You’ll see the Potential Duplicate Pairs interface with filters, search, and a Settings button.
-
Open Settings
Click the Settings button (top right) to configure matching rules.

The Settings modal shows:
- Company dedup and Contact dedup sections (collapsible)
- Active toggle to enable deduplication for each object type
- Active Rules block (currently running rules)
- Rules list (your draft rules being edited)
- + Add Rule button to create new rules
- Publish button to activate changes
- Object count showing scope (e.g., “114,214 objects are ready to be checked”)
-
Review Default Rules
Both Company and Contact sections include proven default rules optimized for common scenarios. You can use these as-is or customize them.
-
Enable and Publish
- Toggle Active for Company and/or Contact deduplication
- Review your draft rules (the defaults are a good starting point)
- Click Publish to activate

Confirm the publish action.

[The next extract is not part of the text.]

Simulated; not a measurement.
{"material": "amorphous Hf₆₁Ta₃₃Nb₆ oxide", "family": "amorphous high-κ oxides", "design": {"base": "Hf", "second": "Nb", "second_percent": 6, "third": "Ta", "third_percent": 33, "fourth": null, "fourth_percent": 0, "nitrogen": 0}, "nominal_atomic_percent": {"Hf": 19.09, "Nb": 1.88, "O": 68.7, "Ta": 10.33}, "method": "One cell of this glass, which learned potentials quenched from the melt and DFT then relaxed. One cell's values scatter about the glass's. Springs kept the hot anions from pairing. So fast a quench leaves more disorder than a real glass has, and the composition may really crystallise or unmix. VASP then calculated the cells in r²SCAN+rVV10 at one k-point, without spin. A cell counts as relaxed if no force is over 0.15 eV/Å. A learned potential proposes how the ions follow a strain or a field, and directions in which it slides are pinned. That can leave one cell's modulus a fifth too high. The moduli are Voigt's averages, an upper bound. Neighbours are counted within 1.32 times the cation's usual distance to its three nearest anions, and their means are over the cations. The mean bond length averages each kind of bond's median. The formation energy is from the elements' crystals and molecules, whose runs had their own cutoff and k-meshes, with no correction. The electrons' responses are plain r²SCAN's. The spectrum is of independent electrons on a finer mesh, with the empty bands raised by HSE06's shift. Tauc's line is fitted where α is 30,000 to 200,000 per cm, and no gap is given where it ends well below the cells' lowest transitions. The index is at 633 nm, from ε∞ in a finite field, with that spectrum's dispersion.", "check_against_measurements": {"summary": "Against measurements on dense films and bulk glasses of oxides and oxynitrides, this method's mean error, and its root-mean-square error in a change, were: density 1% low and 5% (45 cases); Young's modulus 18% low and 21% (29 cases); index 1% high and 3% (34 cases); dielectric constant κ 3% low and 37% (76 cases); Tauc gap 13% low and 23% (31 cases, and 1 with no value). Over amorphous materials of all sorts, they were 1% high and 2% for 50 bond lengths, and 1% high and 13% for 53 coordination numbers. No formation energy or thermal conductivity was compared.", "properties": {"density": {"bar": "met", "least_change_taken_as_resolved": "12%"}, "Young's modulus": {"bar": "missed, with an error in a change of 21% (23% among films), against a bar of 11% and 64% for predicting no change", "least_change_taken_as_resolved": "26%"}, "refractive index": {"bar": "missed, with an error in a change of 4.1% among films, against a bar of 3.5% and 19% for predicting no change", "least_change_taken_as_resolved": "7%"}, "dielectric constant κ": {"bar": "missed, with an error in a change of 37% (45% among films), against a bar of 15% and 90% for predicting no change", "least_change_taken_as_resolved": "57%"}, "Tauc gap": {"bar": "missed, with an error in a change of 23%, against a bar of 9% and 39% for predicting no change", "least_change_taken_as_resolved": "26%"}, "mean bond length": {"bar": "missed, with an error in a change of 2.7% among films, against a bar of 2% and 22% for predicting no change", "least_change_taken_as_resolved": "4%"}, "mean coordination number": {"bar": "missed, with an error in a change of 13% (15% among films), against a bar of 10% and 69% for predicting no change", "least_change_taken_as_resolved": "17%"}}}, "atoms_in_the_cell": {"Hf": 19, "Nb": 1, "O": 68, "Ta": 11}, "density_g_per_cm3": 8.385, "youngs_modulus_gpa": 103.776, "mean_coordination": 6.065, "mean_bond_length_angstrom": 2.056, "formation_energy_ev_per_atom": -3.401, "static_dielectric_constant": 15.776, "refractive_index": 2.073, "tauc_gap_ev": 4.755, "bulk_modulus_gpa": 71.955, "shear_modulus_gpa": 41.193, "electronic_dielectric_constant": 4.154, "hse06_gap_between_levels_at_gamma_ev": 4.769, "failures": [], "structure_from_the_learned_potential": {"cubic_cell_side_angstrom": 10.945, "positions_angstrom": {"Hf": [[4.097, 5.249, 8.497], [4.501, 10.199, 7.118], [7.376, 0.142, 7.937], [9.127, 0.067, 2.355], [7.797, 7.986, 2.445], [5.641, 7.318, 5.435], [10.097, 8.213, 8.192], [1.666, 0.093, 9.36], [1.949, 1.913, 2.65], [7.896, 3.261, 2.26], [4.71, 4.254, 2.77], [8.08, 2.37, 5.357], [2.829, 2.304, 6.151], [2.138, 8.009, 6.157], [9.248, 5.194, 9.653], [10.789, 8.99, 0.321], [0.804, 5.34, 7.504], [8.148, 9.242, 5.687], [6.285, 10.116, 0.238]], "Nb": [[4.168, 8.219, 9.611]], "O": [[2.95, 0.102, 2.658], [6.577, 3.301, 3.959], [1.227, 3.774, 3.46], [1.657, 1.488, 4.682], [3.654, 8.156, 2.535], [1.149, 3.41, 6.69], [6.257, 4.08, 1.363], [9.444, 10.201, 4.389], [1.13, 9.817, 5.742], [8.754, 6.796, 3.945], [3.61, 2.814, 2.101], [8.613, 1.742, 3.551], [6.452, 8.012, 0.762], [5.751, 9.306, 9.269], [3.979, 3.385, 4.736], [8.433, 4.371, 5.726], [4.275, 9.793, 0.289], [1.478, 1.1, 7.481], [0.957, 7.429, 7.673], [5.454, 0.89, 8.343], [0.725, 2.539, 1.193], [9.763, 7.622, 10.112], [4.553, 5.88, 1.418], [8.831, 3.274, 10.372], [9.776, 8.042, 6.091], [5.61, 1.156, 0.251], [9.658, 6.156, 7.858], [3.1, 9.814, 8.549], [1.583, 10.355, 0.283], [7.763, 0.474, 5.979], [6.503, 2.784, 6.567], [7.358, 5.52, 9.961], [8.324, 1.615, 1.162], [3.933, 0.697, 6.047], [7.302, 10.126, 1.994], [4.955, 3.842, 9.757], [2.387, 5.821, 6.1], [0.226, 0.38, 2.97], [3.022, 1.563, 9.849], [9.578, 4.175, 2.365], [4.05, 8.617, 5.795], [1.301, 8.29, 1.585], [7.744, 0.127, 9.982], [10.63, 5.255, 0.036], [5.354, 5.683, 6.867], [0.195, 9.635, 9.204], [10.148, 1.588, 5.917], [5.574, 5.621, 4.387], [9.968, 10.899, 0.468], [5.094, 6.549, 9.835], [4.079, 3.534, 7.228], [6.315, 9.6, 6.703], [8.669, 9.586, 7.725], [3.623, 7.376, 8.035], [2.139, 5.019, 0.829], [9.509, 8.86, 1.912], [8.901, 1.572, 8.242], [0.733, 6.076, 2.569], [3.158, 5.59, 3.356], [7.425, 7.197, 6.316], [2.942, 7.606, 10.903], [6.778, 8.507, 4.189], [0.081, 1.524, 9.531], [10.84, 5.475, 5.517], [10.403, 3.921, 8.373], [1.517, 7.479, 4.411], [7.703, 6.129, 1.715], [2.202, 5.055, 8.826]], "Ta": [[10.828, 2.217, 7.67], [6.279, 5.977, 0.485], [4.787, 1.991, 9.792], [0.197, 0.192, 4.862], [2.57, 6.621, 1.695], [5.449, 4.08, 5.776], [2.889, 9.575, 1.588], [9.009, 6.193, 5.635], [9.181, 1.45, 10.313], [1.464, 5.545, 4.341], [0.366, 4.375, 1.538]]}}, "structure_relaxed_by_dft": {"cubic_cell_side_angstrom": 10.913, "positions_angstrom": {"Hf": [[4.077, 5.199, 8.465], [4.506, 10.138, 7.188], [7.303, 0.518, 7.678], [9.149, 0.032, 2.305], [7.754, 7.958, 2.384], [5.618, 7.258, 5.329], [9.949, 8.277, 8.144], [1.631, 0.088, 9.342], [1.944, 1.896, 2.617], [7.918, 3.208, 2.142], [4.727, 4.252, 2.843], [8.209, 2.397, 5.223], [2.928, 2.327, 6.129], [2.135, 7.972, 6.212], [9.164, 5.209, 9.624], [10.766, 8.91, 0.308], [0.775, 5.349, 7.536], [8.109, 9.309, 5.633], [6.28, 10.077, 0.129]], "Nb": [[4.055, 8.165, 9.6]], "O": [[3.008, 0.121, 2.604], [6.719, 3.189, 3.925], [1.201, 3.724, 3.454], [1.746, 1.462, 4.659], [3.652, 8.138, 2.618], [1.214, 3.436, 6.649], [6.236, 4.076, 1.394], [9.497, 10.137, 4.322], [1.159, 9.791, 5.778], [8.626, 6.753, 3.955], [3.607, 2.83, 2.148], [8.812, 1.764, 3.448], [6.407, 7.978, 0.705], [5.624, 9.192, 9.17], [4.198, 3.359, 4.796], [7.915, 4.502, 5.837], [4.278, 9.735, 0.275], [1.569, 1.153, 7.502], [0.852, 7.423, 7.654], [5.37, 0.891, 8.423], [0.712, 2.531, 1.152], [9.639, 7.619, 10.056], [4.542, 5.886, 1.511], [8.782, 3.272, 10.395], [9.689, 8.026, 6.053], [5.601, 1.134, 0.314], [9.529, 6.169, 7.828], [3.001, 9.715, 8.52], [1.568, 10.253, 0.284], [7.863, 0.527, 5.702], [6.621, 2.488, 6.616], [7.247, 5.451, 9.855], [8.277, 1.519, 1.104], [3.925, 0.666, 6.108], [7.321, 10.063, 1.883], [4.89, 3.856, 9.843], [2.319, 5.775, 6.131], [0.307, 0.334, 2.907], [2.964, 1.518, 9.971], [9.55, 4.191, 2.332], [4.09, 8.529, 5.878], [1.282, 8.247, 1.666], [7.658, 0.202, 9.764], [10.612, 5.273, 10.908], [5.353, 5.651, 6.828], [0.175, 9.592, 9.164], [10.226, 1.628, 5.856], [5.667, 5.529, 4.356], [9.917, 10.812, 0.388], [4.986, 6.5, 9.834], [4.241, 3.447, 7.277], [6.348, 9.851, 6.662], [8.695, 9.804, 7.578], [3.487, 7.265, 8.041], [2.155, 5.017, 0.875], [9.506, 8.791, 1.895], [8.937, 1.717, 8.138], [0.702, 6.034, 2.614], [3.121, 5.533, 3.455], [7.326, 7.318, 6.324], [2.898, 7.599, 0.064], [6.722, 8.506, 4.122], [0.066, 1.507, 9.486], [10.657, 5.343, 5.527], [10.377, 3.941, 8.367], [1.446, 7.414, 4.48], [7.733, 6.12, 1.586], [2.185, 4.957, 8.814]], "Ta": [[10.872, 2.25, 7.631], [6.216, 5.925, 0.459], [4.717, 1.998, 9.868], [0.259, 0.18, 4.817], [2.555, 6.606, 1.812], [5.707, 4.013, 5.854], [2.895, 9.527, 1.589], [8.896, 6.217, 5.671], [9.125, 1.423, 10.228], [1.378, 5.474, 4.388], [0.376, 4.371, 1.492]]}}, "run_times": ["melt and quench on the learned potential PET-MAD-S 1.6 (with VASP's single points, to correct its pressure), 6 runs (99 atoms): 6,004 to 7,838 s each on 4 vCPUs (AMD EPYC).", "r²SCAN+rVV10 relaxation in VASP, 6 runs (99 atoms): 452 to 910 s each on 16 vCPUs (AMD EPYC, Intel Xeon).", "r²SCAN response to a field in VASP, 4 runs (99 atoms): 1,247 to 2,970 s each on 16 vCPUs (AMD EPYC, Intel Xeon).", "r²SCAN+rVV10 force constants in VASP, 4 runs (99 atoms): 488 to 1,282 s each on 16 vCPUs (AMD EPYC, Intel Xeon).", "r²SCAN+rVV10 elastic constants in VASP, 6 runs (99 atoms): 674 to 1,789 s each on 16 vCPUs (AMD EPYC, Intel Xeon).", "HSE06 levels in VASP, 4 runs (99 atoms): 190 to 374 s each on 16 vCPUs (Intel Xeon).", "r²SCAN optical spectrum in VASP, 4 runs (99 atoms): 549 to 845 s each on 16 vCPUs (AMD EPYC, Intel Xeon)."]}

This creates a new search index and applies your rules.
-
Wait for Background Processing
Watch for status indicators:
- “New rules being applied…” (in Settings)
- “Deduplication check is running in the background…” (on Pairs/Clusters pages)

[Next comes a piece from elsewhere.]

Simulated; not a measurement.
{"formula": "MoN2", "space_group": "P6_3/mmc", "property": "Seebeck coefficient against doping and temperature", "of": {"carriers": "holes"}, "method": {"name": "Boltzmann equation at a constant relaxation time, on r²SCAN's bands with spin–orbit coupling", "program": "The DFT code and BoltzTraP2 26.3.1", "known_error": "In our only tests with gaps over 1 eV in r²SCAN, on three oxides and TiCoSb, whose gaps reach 2.2 eV, it fell short of all 14 measured coefficients, typically by a third."}, "notes": ["BoltzTraP2 interpolated the bands from 159 k-points that symmetry leaves distinct, and misses further points near the edges by about 2 meV.", "Each mass is that of one parabolic band with as many holes and the same conductivity or Seebeck coefficient. Those are of the holes alone, and count the undoped crystal's own among them.", "The values without an axis are for grains of all orientations side by side.", "While one sign of carrier conducts, the coefficient depends on how the relaxation time changes with energy, and not on its length. The second set of values has scattering in proportion to the density of states, which in doped crystals missed measurements by more, nearly always falling short, and sometimes had the wrong sign.", "Doping only moves the Fermi level in the static crystal's bands, which is crude at 10²¹ per cm³. Phonon drag and polarons are left out, and whether the crystal can be so doped or so heated isn't calculated.", "The remaining notes are on the crystal's structure and ground state.", "The gap in r²SCAN is typically 20 to 30% too narrow, by our tests."], "caution": "Some of these results are doubtful; see the notes after them.", "structure": {"cell": {"a": 2.912, "c": 7.715}, "sites": [["Mo", "2c", "1/3", "2/3", 0.25], ["N", "4e", 0, 0, 0.0893]], "relaxed_in": "r²SCAN", "starting_structure": "a calculated one from the Open Quantum Materials Database"}, "values": {"net_doping_per_cm3": [1e+18, 1e+19, 1e+20, 1e+21], "seebeck_coefficient_microvolt_per_K": {"300 K": [474, 282, 130, 41], "600 K": [594, 398, 216, 80], "900 K": [624, 464, 273, 115]}, "seebeck_coefficient_with_scattering_by_density_of_states_microvolt_per_K": {"300 K": [400, 208, 63, 17], "600 K": [506, 310, 137, 36], "900 K": [565, 377, 191, 56]}, "seebeck_coefficient_by_axis_microvolt_per_K": {"a": {"300 K": [473, 281, 128, 42], "600 K": [593, 397, 215, 82], "900 K": [625, 464, 274, 119]}, "c": {"300 K": [475, 283, 132, 41], "600 K": [597, 400, 217, 77], "900 K": [622, 463, 271, 107]}}, "conductivity_over_relaxation_time_1e18_per_ohm_m_s": {"300 K": [0.056, 0.56, 5.3, 44], "600 K": [0.051, 0.51, 5.0, 42], "900 K": [0.05, 0.47, 4.6, 40]}, "conductivity_over_relaxation_time_by_axis_1e18_per_ohm_m_s": {"a": {"300 K": [0.056, 0.56, 5.2, 43], "600 K": [0.051, 0.51, 4.9, 42], "900 K": [0.05, 0.47, 4.6, 40]}, "c": {"300 K": [0.055, 0.55, 5.3, 45], "600 K": [0.052, 0.52, 5.0, 43], "900 K": [0.051, 0.48, 4.7, 40]}}, "undoped_seebeck_coefficient_microvolt_per_K": {"600 K": 394, "900 K": 231}, "undoped_seebeck_coefficient_with_scattering_by_density_of_states_microvolt_per_K": {"600 K": 856, "900 K": 589}, "undoped_seebeck_coefficient_by_axis_microvolt_per_K": {"a": {"600 K": 461, "900 K": 237}, "c": {"600 K": 278, "900 K": 221}}, "undoped_conductivity_over_relaxation_time_1e18_per_ohm_m_s": {"600 K": 0.00018, "900 K": 0.015}, "undoped_conductivity_over_relaxation_time_by_axis_1e18_per_ohm_m_s": {"a": {"600 K": 0.00017, "900 K": 0.015}, "c": {"600 K": 0.00019, "900 K": 0.015}}, "undoped_carriers_of_each_sign_per_cm3": {"600 K": 2400000000000000.0, "900 K": 2.2e+17}, "fermi_level_below_the_valence_band_top_eV": {"300 K": [-0.07, -0.01, 0.08, 0.29], "600 K": [-0.21, -0.09, 0.04, 0.28], "900 K": [-0.38, -0.2, -0.01, 0.26]}, "conductivity_mass_in_electron_masses": {"300 K": [0.5, 0.51, 0.54, 0.65], "600 K": [0.55, 0.55, 0.57, 0.67], "900 K": [0.59, 0.6, 0.61, 0.7]}, "seebeck_mass_in_electron_masses": {"300 K": [0.86, 0.88, 1.1, 1.4], "600 K": [1.1, 1.1, 1.2, 1.4], "900 K": [1.2, 1.2, 1.3, 1.4]}, "highest_power_factor_over_relaxation_time_1e10_W_per_m_K2_s": {"300 K": 9.7, "600 K": 30, "900 K": 54}, "doping_at_that_power_factor_per_cm3": {"300 K": 2e+20, "600 K": 4e+20, "900 K": 7e+20}, "seebeck_coefficient_at_that_power_factor_microvolt_per_K": {"300 K": 91, "600 K": 120, "900 K": 132}, "with_a_coefficient_of_at_least_100_microvolt_per_K": {"highest_power_factor_over_relaxation_time_1e10_W_per_m_K2_s": {"300 K": 9.6}, "doping_at_that_power_factor_per_cm3": {"300 K": 2e+20}, "seebeck_coefficient_at_that_power_factor_microvolt_per_K": {"300 K": 101}}, "gap_of_these_bands_eV": 1.13}, "ground_state": {"method": "r²SCAN", "program": "dft", "energy_above_hull_meV_per_atom": 32, "magnetic_order": "none"}, "notes_on_the_results": {"notes": ["The undoped crystal's own electrons and holes change the coefficient by 10 μV/K or more up to 10¹⁸ per cm³ at 900 K, and the second set's often at heavier doping and lower temperature too. Those values hang on the gap, and on giving electrons and holes the same relaxation time. r²SCAN usually makes a gap too narrow. HSE06 gives these bands a gap of 1.50 eV.", "The bands have a gap of 1.13 eV, against a gap of 1.24 eV without spin–orbit coupling.", "Within 0.3 eV of their top, the valence bands have maxima at H (2 valleys) and at H (2 valleys, 0.08 eV lower). Valleys with a barrier of under 15 meV between them count as one.", "The undoped values hang on the gap, and the coefficient above all on the assumption that electrons and holes have the same relaxation time. At 600 K they hold only for a perfect crystal, since a real one's defects can outnumber so few carriers. At 600 K the coefficient can be tens of μV/K off, since the sums count no state over 18 kT from the Fermi level. At 300 K the gap is too wide for the sums to give them.", "The highest power factor is sought among the dopings of 10¹⁷ to 10²¹ per cm³ that give the coefficient the carriers' own sign, and leave the Fermi level within 0.5 eV of the gap. At 300 K its coefficient is under 100 μV/K in size, so the carriers' own conduction of heat would leave a poor thermoelectric."]}, "run_times": {"this_property": ["r²SCAN+SOC single point with band energies, 2 runs (6 atoms, 192 k-points): 8 s (bands at 28 k-points) and 10 s (bands at 63 k-points) on 4 vCPUs (AMD EPYC).", "r²SCAN+SOC single point with band energies (6 atoms, 192 k-points, bands at 108 k-points): 6 s on 16 vCPUs (AMD EPYC).", "BoltzTraP2, band interpolation and Boltzmann transport (6 atoms, 6 bands, 159 irreducible k-points): 7 s on 4 vCPUs (AMD EPYC).", "BoltzTraP2, band interpolation and search for valleys (6 atoms, 6 bands, 159 irreducible k-points): 4 s on 4 vCPUs (AMD EPYC).", "Together these used 3.5 vCPU-minutes."]}}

Processing time varies: minutes for small databases, hours for 100K+ records.
-
Review Results
After processing completes:
- Browse Pairs for one-to-one comparisons
- Switch to Clusters (via View Clusters button) for groups
- Click eye icons to see Rule Details
- Use external links to open records in HubSpot
-
Take Action
Process duplicates using pipelines or manual merging:
- Recommended: Install Duplicate Resolver from Marketplace (AI Agent that validates and merges company duplicates)
- Configure pipeline to use “Deduplication type source” to ingest pairs automatically
- Enable “Require Human Review” for merge confirmation
- Or enroll specific clusters via Add to pipeline button
- Or merge manually in HubSpot
The Duplicate Resolver pipeline (available in Marketplace) is specifically designed to work with deduplication:
- AI Agent with web research validates if pairs are true duplicates
- Intelligently selects primary record based on data quality
- Safely merges while preserving associations
- Available for Companies (Contact version coming soon)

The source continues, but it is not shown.